The crowd responded with hearty applause as three runners made their way down the sprint track on Friday at LSU’s Bernie Moore Track Stadium.
Athletes garnering attention from the crowd is nothing new at the Louisiana High School Athletic Association/State Farm State Track and Field Meet. But it was a new experience for the seven para-ambulatory athletes who competed as part of a pilot program at the LHSAA meet. Events were incorporated into the LHSAA’s B-C meet.
“I go to events and help run events all over the country,” said Pam Carey, the sports and recreation coordinator for Louisiana Gumbo, Games Uniting Mind and Body.

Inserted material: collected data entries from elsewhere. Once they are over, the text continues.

Relaxed crystal structures

GeSb4Te7 (P-3m1), relaxed in HSE06+D3:
{"group": "P-3m1", "cell": {"a": 4.199, "c": 23.088}, "sites": [["Ge", "1a", 0, 0, 0], ["Sb", "2d", "1/3", "2/3", 0.1562], ["Sb", "2d", "1/3", "2/3", 0.4157], ["Te", "1b", 0, 0, 0.5], ["Te", "2c", 0, 0, 0.2294], ["Te", "2d", "1/3", "2/3", 0.6576], ["Te", "2d", "1/3", "2/3", 0.9288]]}

Bi4MgTe7 (P-3m1), relaxed in HSE06+D3:
{"group": "P-3m1", "cell": {"a": 4.295, "c": 23.366}, "sites": [["Bi", "2d", "1/3", "2/3", 0.155], ["Bi", "2d", "1/3", "2/3", 0.4139], ["Mg", "1a", 0, 0, 0], ["Te", "1b", 0, 0, 0.5], ["Te", "2c", 0, 0, 0.2279], ["Te", "2d", "1/3", "2/3", 0.6597], ["Te", "2d", "1/3", "2/3", 0.9332]]}

Bi4CdTe7 (P-3m1), relaxed in HSE06+D3:
{"group": "P-3m1", "cell": {"a": 4.318, "c": 23.351}, "sites": [["Bi", "2d", "1/3", "2/3", 0.1564], ["Bi", "2d", "1/3", "2/3", 0.414], ["Cd", "1a", 0, 0, 0], ["Te", "1b", 0, 0, 0.5], ["Te", "2c", 0, 0, 0.2291], ["Te", "2d", "1/3", "2/3", 0.6591], ["Te", "2d", "1/3", "2/3", 0.93]]}

PbBi4Te7 (P-3m1), relaxed in HSE06+D3:
{"group": "P-3m1", "cell": {"a": 4.348, "c": 23.748}, "sites": [["Pb", "1a", 0, 0, 0], ["Bi", "2d", "1/3", "2/3", 0.1653], ["Bi", "2d", "1/3", "2/3", 0.4163], ["Te", "1b", 0, 0, 0.5], ["Te", "2c", 0, 0, 0.2361], ["Te", "2d", "1/3", "2/3", 0.6551], ["Te", "2d", "1/3", "2/3", 0.9188]]}

HgSb4Te7 (P-3m1), relaxed in HSE06+D3:
{"group": "P-3m1", "cell": {"a": 4.245, "c": 22.782}, "sites": [["Hg", "1a", 0, 0, 0], ["Sb", "2d", "1/3", "2/3", 0.1578], ["Sb", "2d", "1/3", "2/3", 0.4155], ["Te", "1b", 0, 0, 0.5], ["Te", "2c", 0, 0, 0.2305], ["Te", "2d", "1/3", "2/3", 0.6581], ["Te", "2d", "1/3", "2/3", 0.9259]]}

CdSb4Te7 (P-3m1), relaxed in HSE06+D3:
{"group": "P-3m1", "cell": {"a": 4.233, "c": 22.999}, "sites": [["Cd", "1a", 0, 0, 0], ["Sb", "2d", "1/3", "2/3", 0.1574], ["Sb", "2d", "1/3", "2/3", 0.416], ["Te", "1b", 0, 0, 0.5], ["Te", "2c", 0, 0, 0.2294], ["Te", "2d", "1/3", "2/3", 0.6569], ["Te", "2d", "1/3", "2/3", 0.9271]]}

CaSb4Te7 (P-3m1), relaxed in HSE06+D3:
{"group": "P-3m1", "cell": {"a": 4.236, "c": 23.613}, "sites": [["Ca", "1a", 0, 0, 0], ["Sb", "2d", "1/3", "2/3", 0.1634], ["Sb", "2d", "1/3", "2/3", 0.4183], ["Te", "1b", 0, 0, 0.5], ["Te", "2c", 0, 0, 0.2335], ["Te", "2d", "1/3", "2/3", 0.6524], ["Te", "2d", "1/3", "2/3", 0.92]]}

MgSb4Te7 (P-3m1), relaxed in HSE06+D3:
{"group": "P-3m1", "cell": {"a": 4.206, "c": 23.12}, "sites": [["Mg", "1a", 0, 0, 0], ["Sb", "2d", "1/3", "2/3", 0.1553], ["Sb", "2d", "1/3", "2/3", 0.416], ["Te", "1b", 0, 0, 0.5], ["Te", "2c", 0, 0, 0.2274], ["Te", "2d", "1/3", "2/3", 0.6568], ["Te", "2d", "1/3", "2/3", 0.9308]]}

SrBi4Te7 (P-3m1), relaxed in HSE06+D3:
{"group": "P-3m1", "cell": {"a": 4.366, "c": 23.946}, "sites": [["Sr", "1a", 0, 0, 0], ["Bi", "2d", "1/3", "2/3", 0.168], ["Bi", "2d", "1/3", "2/3", 0.4173], ["Te", "1b", 0, 0, 0.5], ["Te", "2c", 0, 0, 0.2379], ["Te", "2d", "1/3", "2/3", 0.653], ["Te", "2d", "1/3", "2/3", 0.9158]]}

Relaxed structures from a DFT study of F on C's site in TaC (Fm-3m)

They can include metastable forms and reference structures, such as a clean host or a free molecule. Learned potentials proposed many of the starting structures, and made any amorphous part.

A periodic cell (C63FTa64), relaxed in PBEsol:
128
Lattice="0 8.8778 8.8778 8.8778 0 8.8778 8.8778 8.8778 0" pbc="T T T"
Ta 0.032 0.031 0.031
Ta 4.406 4.405 0.031
F 2.22 2.218 2.215
C 4.419 4.418 2.218
Ta 6.658 4.446 2.218
Ta 4.447 6.657 2.218
C 6.658 6.657 2.218
Ta 8.869 6.657 2.218
Ta 6.658 8.869 2.218
C 8.897 8.897 2.218
Ta 4.406 0.031 4.405
C 4.419 2.218 4.418
Ta 6.658 2.218 4.446
Ta 0.032 4.405 4.405
C 2.219 4.418 4.418
Ta 4.406 4.405 4.405
C 6.658 4.441 4.441
Ta 2.219 6.657 4.446
C 4.442 6.657 4.441
Ta 6.658 6.657 4.444
C 8.874 6.658 4.441
Ta 11.097 6.657 4.446
C 6.658 8.874 4.441
Ta 8.91 8.909 4.405
C 11.097 8.897 4.418
Ta 6.658 11.096 4.446
C 8.897 11.096 4.418
Ta 11.097 11.096 4.651
Ta 4.447 2.218 6.657
C 6.658 2.218 6.657
Ta 8.87 2.218 6.657
Ta 2.219 4.446 6.657
C 4.442 4.441 6.657
Ta 6.658 4.444 6.657
C 8.874 4.441 6.657
Ta 11.097 4.446 6.657
C 2.219 6.657 6.657
Ta 4.445 6.657 6.657
C 6.658 6.657 6.657
Ta 8.871 6.657 6.657
C 11.097 6.657 6.657
Ta 2.219 8.869 6.657
C 4.442 8.874 6.657
Ta 6.658 8.87 6.657
C 8.874 8.874 6.657
Ta 11.097 8.869 6.657
C 13.319 8.874 6.657
Ta 4.446 11.096 6.657
C 6.658 11.096 6.657
Ta 8.869 11.096 6.657
C 11.097 11.096 6.69
C 8.874 13.319 6.657
Ta 11.097 11.096 8.826
Ta 6.658 2.218 8.869
C 8.897 2.218 8.896
C 6.658 4.441 8.874
Ta 8.91 4.405 8.909
C 11.097 4.418 8.897
Ta 2.219 6.657 8.869
C 4.442 6.658 8.873
Ta 6.658 6.658 8.87
C 8.874 6.657 8.874
Ta 11.097 6.657 8.869
C 13.319 6.657 8.873
C 2.219 8.897 8.897
Ta 4.406 8.909 8.909
C 6.658 8.874 8.873
Ta 8.897 8.896 8.896
C 11.097 8.881 8.88
Ta 13.297 8.896 8.896
C 15.536 8.874 8.874
C 4.418 11.096 8.897
Ta 6.658 11.096 8.869
C 8.881 11.096 8.88
C 13.312 11.096 8.88
C 6.658 13.319 8.874
Ta 8.896 13.297 8.896
C 11.097 13.312 8.88
Ta 13.297 13.297 8.896
C 8.874 15.535 8.874
Ta 6.658 4.446 11.096
C 8.897 4.418 11.096
Ta 11.097 4.652 11.096
Ta 4.447 6.657 11.096
C 6.658 6.657 11.096
Ta 8.869 6.657 11.096
C 11.097 6.691 11.096
Ta 11.097 8.826 11.096
C 4.419 8.897 11.096
Ta 6.658 8.869 11.096
C 8.881 8.881 11.096
C 13.313 8.881 11.096
Ta 4.652 11.096 11.096
C 6.692 11.096 11.096
Ta 8.827 11.096 11.096
C 11.097 11.096 11.096
Ta 13.367 11.096 11.096
C 15.502 11.096 11.096
Ta 17.542 11.096 11.096
C 8.881 13.312 11.096
C 13.313 13.312 11.096
Ta 11.097 13.366 11.096
C 11.097 15.501 11.096
Ta 11.097 17.541 11.096
C 8.874 6.657 13.319
C 6.658 8.874 13.319
Ta 8.897 8.896 13.296
C 11.097 8.88 13.312
Ta 13.297 8.896 13.296
C 8.881 11.096 13.312
C 13.313 11.096 13.312
Ta 8.897 13.296 13.296
C 11.097 13.312 13.312
Ta 13.297 13.296 13.296
C 15.536 13.319 13.319
C 13.319 15.535 13.319
Ta 15.536 15.535 13.322
Ta 11.097 11.096 13.365
C 8.874 8.874 15.535
C 11.097 11.096 15.5
C 13.319 13.319 15.535
Ta 15.536 13.322 15.535
Ta 13.323 15.535 15.535
C 15.536 15.535 15.535
Ta 17.749 15.535 15.535
Ta 15.536 17.748 15.535
Ta 11.097 11.096 17.54
Ta 15.536 15.535 17.748
Relaxed structures: Fe5Co6Pt

Shear strain was applied to Fe5Co6Pt between [100] and [001]. The strain is the decrease of the right angle between them, in hundredths of a radian. Only the atoms relaxed in the strained cells.

Fe5Co6Pt (Pmmm), +1.8% shear strain between [100] and [001], spin-polarized, relaxed in LDA (VASP):
{"group": "P2/m", "cell": {"a": 2.738, "b": 5.665, "c": 8.421, "beta": 91.03}, "sites": [["Co", "2l", 0.5, 0.2609, 0.5], ["Co", "4o", 0.499, 0.2279, 0.8197], ["Fe", "1a", 0, 0, 0], ["Fe", "2m", 0.0016, 0, 0.3442], ["Fe", "2n", 0.0003, 0.5, 0.6729], ["Pt", "1b", 0, 0.5, 0]]}

Fe5Co6Pt (Pmmm), +3.6% shear strain between [100] and [001], spin-polarized, relaxed in LDA (VASP):
{"group": "P2/m", "cell": {"a": 2.738, "b": 5.665, "c": 8.422, "beta": 92.06}, "sites": [["Co", "2l", 0.5, 0.2612, 0.5], ["Co", "4o", 0.498, 0.2278, 0.8197], ["Fe", "1a", 0, 0, 0], ["Fe", "2m", 0.0032, 0, 0.3444], ["Fe", "2n", 0.0006, 0.5, 0.673], ["Pt", "1b", 0, 0.5, 0]]}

“This is a first for us. The LHSAA has had a wheelchair competition for a while. We contacted them in December about adding para-ambulatory athletes, and they agreed to let us do it as a pilot program or exhibition.
“Hopefully, by next year these competitors and several others will be able to compete for their school teams.”

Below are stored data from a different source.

Relaxed crystal structures

IrGa4Al (I4/mcm), relaxed in r2SCAN:
{"group": "I4/mcm", "cell": {"a": 6.445, "c": 9.595}, "sites": [["Ir", "4a", 0, 0, 0.25], ["Ga", "16l", 0.1496, 0.6496, 0.142], ["Al", "4c", 0, 0, 0]]}

Mg2CrGa3 (Cmcm), relaxed in r2SCAN:
{"group": "Cmcm", "cell": {"a": 5.483, "b": 8.761, "c": 8.594}, "sites": [["Mg", "8f", 0, 0.3253, 0.0674], ["Cr", "4c", 0, 0.8391, 0.25], ["Ga", "4a", 0, 0, 0], ["Ga", "8g", 0.2357, 0.5863, 0.25]]}

Y3IrGa3Ge2 (P-62m), relaxed in r2SCAN:
{"group": "P-62m", "cell": {"a": 6.967, "c": 4.197}, "sites": [["Y", "3f", 0.4113, 0, 0], ["Ir", "1a", 0, 0, 0], ["Ga", "3g", 0.7697, 0, 0.5], ["Ge", "2d", "1/3", "2/3", 0.5]]}

Ce2Ga3Sn3 (Pmmm), relaxed in r2SCAN:
{"group": "Pmmm", "cell": {"a": 4.464, "b": 4.531, "c": 9.298}, "sites": [["Ce", "2q", 0, 0, 0.2455], ["Ga", "1b", 0.5, 0, 0], ["Ga", "2t", 0.5, 0.5, 0.2299], ["Sn", "1d", 0.5, 0, 0.5], ["Sn", "1e", 0, 0.5, 0], ["Sn", "1g", 0, 0.5, 0.5]]}

Lu2Ni2GaGe3 (Amm2), relaxed in r2SCAN:
{"group": "Amm2", "cell": {"a": 3.957, "b": 3.952, "c": 17.304}, "sites": [["Lu", "2a", 0, 0, 0], ["Lu", "2b", 0.5, 0, 0.2191], ["Ni", "2a", 0, 0, 0.7817], ["Ni", "2b", 0.5, 0, 0.4377], ["Ga", "2a", 0, 0, 0.36], ["Ge", "2a", 0, 0, 0.652], ["Ge", "2b", 0.5, 0, 0.5674], ["Ge", "2b", 0.5, 0, 0.8591]]}

Lu2Ni2GaGe3 (Immm), relaxed in r2SCAN:
{"group": "Immm", "cell": {"a": 4.113, "b": 15.284, "c": 8.533}, "sites": [["Lu", "4j", 0.5, 0, 0.2749], ["Lu", "4g", 0, 0.2911, 0], ["Ni", "8l", 0, 0.1507, 0.2553], ["Ga", "4g", 0, 0.0811, 0], ["Ge", "4h", 0, 0.0795, 0.5], ["Ge", "8l", 0, 0.3096, 0.3437]]}

La2Ga3Sn3 (Pmmm), relaxed in r2SCAN:
{"group": "Pmmm", "cell": {"a": 4.5, "b": 4.57, "c": 9.688}, "sites": [["La", "2q", 0, 0, 0.2462], ["Ga", "1b", 0.5, 0, 0], ["Ga", "2t", 0.5, 0.5, 0.2177], ["Sn", "1d", 0.5, 0, 0.5], ["Sn", "1e", 0, 0.5, 0], ["Sn", "1g", 0, 0.5, 0.5]]}
Relaxed point defects in Ca2Pt2Si (C2/c)

Each is one defect in a periodic cell, named by the atoms that it adds and removes. Nearby atoms may have rearranged, and its site needn't be the most stable one. Unless it was free, the lattice is the bulk crystal's, which may come from another functional.

One Ca vacancy (Ca23Pt24Si12), relaxed in r2SCAN:
59
Lattice="9.558 0 0.0876 -14.3369 -8.5303 -0.1314 -15.9998 -17.0606 -15.3455" pbc="T T T"
Pt -24.364 -24.85 -15.376
Pt -14.797 -19.181 -15.318
Pt -12.411 -17.857 -15.311
Ca -24.314 -22.041 -14.269
Ca -19.57 -19.207 -14.224
Si -21.14 -22.21 -13.489
Si -16.417 -19.442 -13.479
Si -11.587 -16.519 -13.391
Ca -18.035 -22.156 -12.834
Ca -8.215 -16.416 -12.751
Ca -13.319 -19.078 -12.694
Pt -25.161 -20.68 -11.614
Pt -17.95 -19.163 -11.601
Pt -20.335 -17.811 -11.574
Pt -13.181 -16.311 -11.525
Pt -15.567 -14.964 -11.488
Pt -8.386 -13.44 -11.526
Ca -15.558 -17.764 -10.351
Ca -10.73 -14.959 -10.406
Ca -5.988 -12.087 -10.336
Si -12.365 -17.607 -9.624
Si -7.599 -14.746 -9.579
Si -2.82 -11.925 -9.531
Ca -18.78 -17.769 -8.936
Ca -13.979 -14.911 -8.898
Ca -9.22 -12.084 -8.862
Pt -18.738 -14.97 -7.804
Pt -13.961 -12.12 -7.762
Pt -11.586 -16.301 -7.68
Pt -9.171 -9.279 -7.713
Pt -6.809 -13.454 -7.638
Pt -2.03 -10.611 -7.589
Ca -11.556 -13.499 -6.559
Ca -6.768 -10.652 -6.492
Ca -1.993 -7.814 -6.447
Si -17.938 -13.668 -5.862
Si -13.179 -10.811 -5.819
Si -8.397 -7.975 -5.758
Ca -14.791 -13.506 -5.083
Ca -9.998 -10.649 -5.054
Ca -5.246 -7.798 -4.982
Pt -12.383 -12.119 -3.89
Pt -5.192 -10.598 -3.858
Pt -7.602 -9.27 -3.807
Pt -0.425 -7.771 -3.795
Pt -2.829 -6.442 -3.78
Pt 4.36 -4.911 -3.813
Ca -12.332 -9.258 -2.764
Ca -7.624 -6.364 -2.657
Ca -2.761 -3.548 -2.649
Si -9.175 -9.073 -1.952
Si -4.445 -6.199 -1.964
Si 0.384 -3.391 -1.897
Ca -5.905 -9.168 -1.138
Ca 3.552 -3.541 -1.138
Ca -1.427 -6.538 -0.981
Pt -5.988 -6.376 -0.092
Pt -1.188 -3.641 -0.066
Pt -3.659 -4.879 -0.036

Carey said the para-ambulatory events are open to those who are visually impaired, amputees or have a cerebral palsy, scoliosis or another verifiable disability.
Friday’s competition included 12 events – six for boys and six for girls – marked the first para-ambulatory state high school competition in the nation, said Carey.

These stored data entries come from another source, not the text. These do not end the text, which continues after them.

Relaxed crystal structures

LiYbF4 (I41/a), relaxed in r2SCAN+rVV10:
{"group": "I4_1/a", "origin": 2, "cell": {"a": 5.088, "c": 10.531}, "sites": [["Li", "4a", 0, 0.25, 0.125], ["Yb", "4b", 0, 0.25, 0.625], ["F", "16f", 0.1688, 0.0284, 0.7919]]}

LiSi (I41/a), relaxed in r2SCAN+rVV10:
{"group": "I4_1/a", "origin": 2, "cell": {"a": 9.299, "c": 5.725}, "sites": [["Li", "16f", 0.0805, 0.8855, 0.0548], ["Si", "16f", 0.1107, 0.9532, 0.5952]]}

LiTiF5 (P4/n), relaxed in r2SCAN+rVV10:
{"group": "P4/n", "origin": 2, "cell": {"a": 6.556, "c": 3.911}, "sites": [["Li", "2a", 0.25, 0.75, 0], ["Ti", "2c", 0.25, 0.25, 0.2875], ["F", "2c", 0.25, 0.25, 0.7646], ["F", "8g", 0.3214, 0.5203, 0.249]]}

NaLi3Mn4F20 (I41/a), relaxed in r2SCAN+rVV10:
{"group": "I4_1/a", "origin": 1, "cell": {"a": 9.483, "c": 14.597}, "sites": [["Na", "4a", 0, 0, 0], ["Li", "4b", 0, 0, 0.5], ["Li", "8e", 0, 0, 0.2426], ["Mn", "16f", 0.2643, 0.2686, 0.0689], ["F", "16f", 0.2957, 0.2554, 0.1941], ["F", "16f", 0.1675, 0.1103, 0.068], ["F", "16f", 0.42, 0.1678, 0.0481], ["F", "16f", 0.3632, 0.4287, 0.0741], ["F", "16f", 0.1033, 0.3659, 0.0851]]}

NaLi3Si4F20 (I41/a), relaxed in r2SCAN:
{"group": "I4_1/a", "origin": 1, "cell": {"a": 9.403, "c": 14.142}, "sites": [["Na", "4a", 0, 0, 0], ["Li", "4b", 0, 0, 0.5], ["Li", "8e", 0, 0, 0.2455], ["Si", "16f", 0.2612, 0.2652, 0.0673], ["F", "16f", 0.2814, 0.2559, 0.1915], ["F", "16f", 0.1612, 0.1227, 0.0683], ["F", "16f", 0.404, 0.1635, 0.0517], ["F", "16f", 0.362, 0.4095, 0.0685], ["F", "16f", 0.1161, 0.3667, 0.0783]]}

Li2Ti2NbF15 (I4/m), relaxed in r2SCAN+rVV10:
{"group": "I4/m", "cell": {"a": 6.543, "c": 11.844}, "sites": [["Li", "4d", 0, 0.5, 0.25], ["Nb", "2a", 0, 0, 0], ["Ti", "4e", 0, 0, 0.3386], ["F", "4e", 0, 0, 0.1674], ["F", "2b", 0, 0, 0.5], ["F", "16i", 0.0777, 0.2683, 0.3284], ["F", "8h", 0.0887, 0.2723, 0]]}

Li4Ti4NbVF30 (I41/a), relaxed in r2SCAN+rVV10:
{"group": "I4_1/a", "origin": 1, "cell": {"a": 9.28, "c": 23.42}, "sites": [["Li", "16f", 0.2479, 0.2493, 0.1248], ["Nb", "4a", 0, 0, 0], ["V", "4b", 0, 0, 0.5], ["Ti", "8e", 0, 0, 0.1711], ["Ti", "8e", 0, 0, 0.3345], ["F", "8e", 0, 0, 0.0845], ["F", "8e", 0, 0, 0.2522], ["F", "8e", 0, 0, 0.4198], ["F", "16f", 0.1717, 0.0963, 0.1654], ["F", "16f", 0.9038, 0.1721, 0.1657], ["F", "16f", 0.1725, 0.0955, 0.3371], ["F", "16f", 0.9044, 0.1728, 0.337], ["F", "16f", 0.1788, 0.0939, 0.0015], ["F", "16f", 0.1669, 0.0865, 0.4995]]}

Li2Ti2MoOF14 (I41/a), relaxed in r2SCAN+rVV10:
{"group": "I4_1/a", "origin": 1, "cell": {"a": 9.263, "c": 23.382}, "sites": [["Li", "16f", 0.2559, 0.2523, 0.1249], ["F", "4a", 0, 0, 0], ["F", "4b", 0, 0, 0.5], ["Ti", "8e", 0, 0, 0.0819], ["O", "8e", 0, 0, 0.1704], ["Mo", "8e", 0, 0, 0.2435], ["F", "8e", 0, 0, 0.3352], ["Ti", "8e", 0, 0, 0.4172], ["F", "16f", 0.171, 0.0986, 0.0864], ["F", "16f", 0.9022, 0.1722, 0.0856], ["F", "16f", 0.1742, 0.0957, 0.4163], ["F", "16f", 0.9053, 0.1755, 0.4169], ["F", "16f", 0.1719, 0.0936, 0.2558], ["F", "16f", 0.9072, 0.1728, 0.2556]]}

Li2CrTi2OF14 (I41/a), relaxed in r2SCAN+rVV10:
{"group": "I4_1/a", "origin": 1, "cell": {"a": 9.24, "c": 23.328}, "sites": [["Li", "16f", 0.2624, 0.2538, 0.1249], ["F", "4a", 0, 0, 0], ["F", "4b", 0, 0, 0.5], ["Ti", "8e", 0, 0, 0.0815], ["O", "8e", 0, 0, 0.1745], ["Cr", "8e", 0, 0, 0.2419], ["F", "8e", 0, 0, 0.3371], ["Ti", "8e", 0, 0, 0.4167], ["F", "16f", 0.1696, 0.0988, 0.0885], ["F", "16f", 0.9015, 0.1708, 0.0874], ["F", "16f", 0.1757, 0.096, 0.4184], ["F", "16f", 0.9049, 0.1772, 0.4187], ["F", "16f", 0.1613, 0.0867, 0.2557], ["F", "16f", 0.9137, 0.1627, 0.2552]]}

Li2Ti2WOF14 (I41/a), relaxed in r2SCAN+rVV10:
{"group": "I4_1/a", "origin": 1, "cell": {"a": 9.271, "c": 23.339}, "sites": [["Li", "16f", 0.2531, 0.2516, 0.125], ["F", "4a", 0, 0, 0], ["F", "4b", 0, 0, 0.5], ["Ti", "8e", 0, 0, 0.0823], ["O", "8e", 0, 0, 0.1695], ["W", "8e", 0, 0, 0.2437], ["F", "8e", 0, 0, 0.334], ["Ti", "8e", 0, 0, 0.4172], ["F", "16f", 0.1717, 0.0982, 0.0856], ["F", "16f", 0.9026, 0.1727, 0.0849], ["F", "16f", 0.1735, 0.0959, 0.4155], ["F", "16f", 0.905, 0.1746, 0.4162], ["F", "16f", 0.173, 0.0939, 0.2552], ["F", "16f", 0.9064, 0.1734, 0.2552]]}

LiCaAl3N4 (I41/a), relaxed in r2SCAN+rVV10:
{"group": "I4_1/a", "origin": 1, "cell": {"a": 11.12, "c": 12.803}, "sites": [["Ca", "16f", 0.7549, 0.7333, 0.0604], ["Li", "16f", 0.0157, 0.8538, 0.3091], ["Al", "16f", 0.0221, 0.8353, 0.0588], ["Al", "16f", 0.0209, 0.8402, 0.5658], ["Al", "16f", 0.0328, 0.8299, 0.8163], ["N", "16f", 0.084, 0.6752, 0.0752], ["N", "16f", 0.0659, 0.6574, 0.3157], ["N", "16f", 0.0613, 0.6704, 0.5566], ["N", "16f", 0.0785, 0.6635, 0.8033]]}

Li2Ti2WOF14 (C2), relaxed in r2SCAN+rVV10:
{"group": "C2", "cell": {"a": 8.584, "b": 4.981, "c": 22.605, "beta": 97}, "sites": [["Ti", "4c", 0.8512, 0.5046, 0.0558], ["Li", "4c", 0.0458, 0.0088, 0.1488], ["W", "4c", 0.7561, 0.0146, 0.247], ["Li", "4c", 0.9579, 0.4969, 0.351], ["Ti", "4c", 0.1493, 0, 0.4442], ["F", "2a", 0, 0.6133, 0], ["F", "4c", 0.3037, 0.7004, 0.0003], ["F", "4c", 0.7012, 0.3808, 0.0973], ["F", "4c", 1.0103, 0.3243, 0.0964], ["F", "4c", 0.3832, 0.3114, 0.0967], ["O", "4c", 0.8871, 0.1261, 0.2014], ["F", "4c", 0.5809, 0.1767, 0.2025], ["F", "4c", 0.2109, 0.1936, 0.2037], ["F", "4c", 0.0989, 0.3795, 0.2971], ["F", "4c", 0.4021, 0.3253, 0.2996], ["F", "4c", 0.7741, 0.307, 0.2994], ["F", "4c", 0.8003, 0.6222, 0.4033], ["F", "4c", 0.4913, 0.6797, 0.4027], ["F", "4c", 0.1171, 0.6925, 0.4035], ["F", "2b", 0, 0.8934, 0.5], ["F", "4c", 0.3041, 0.8044, 0.5004]]}

Li2Ti2WOF14 (Cc), relaxed in r2SCAN+rVV10:
{"group": "Cc", "cell": {"a": 8.644, "b": 5.016, "c": 22.251, "beta": 97.33}, "sites": [["W", "4a", 0.8477, 0.2352, -0.042], ["Li", "4a", 0.0621, 0.7537, 0.1526], ["Ti", "4a", 0.7268, 0.7533, 0.1494], ["Li", "4a", 0.9207, 0.2536, 0.2353], ["Ti", "4a", 0.1202, 0.759, 0.342], ["O", "4a", 0.9788, 0.1561, -0.0938], ["F", "4a", 0.3598, 0.4328, 0.0021], ["F", "4a", 0.6848, 0.3799, -0.0053], ["F", "4a", 0.7014, 0.0616, 0.1059], ["F", "4a", 0.0645, 0.0801, 0.1055], ["F", "4a", 0.3741, 0.1167, 0.1065], ["F", "4a", 0.8997, 0.9061, 0.2013], ["F", "4a", 0.5893, 0.911, 0.2009], ["F", "4a", 0.241, 0.9434, 0.2012], ["F", "4a", 0.0926, 0.0695, 0.3061], ["F", "4a", 0.4672, 0.068, 0.3046], ["F", "4a", 0.7798, 0.1289, 0.3089], ["F", "4a", 0.787, 0.4536, 0.4042], ["F", "4a", 0.4881, 0.0708, 0.5065], ["F", "4a", 0.1774, 0.4472, 0.4056]]}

Carey said she hopes the LHSAA will vote to incorporate the para-ambulatory events into its meets like it has wheelchair events.
Wheelchair athletes can compete for their high school teams and earn points, but cannot provide a margin of victory for a state title.
A total of seven para-ambulatory athletes competed – two from Catholic-New Iberia, two from Dodson and one each from Denham Springs, St. Amant and Caddo Magnet.
Caddo Magnet’s Lakeria Taylor, who is visually impaired and ran with a guide runner, edged Denham Springs’ Taylor Teal in the girls 100 meters. Three runners in the boys 100 followed.
“This is quite a treat for these kids,” Carey said. “One of my boys told me running at LSU was on his list of things to do. And he’s done that now.”
Teal, who has cerebral palsy, is already looking toward next year. St. Amant’s Acy Jackson was among the boys competitors.
“Hopefully, I can get to do this for my school team next year,” Teal said.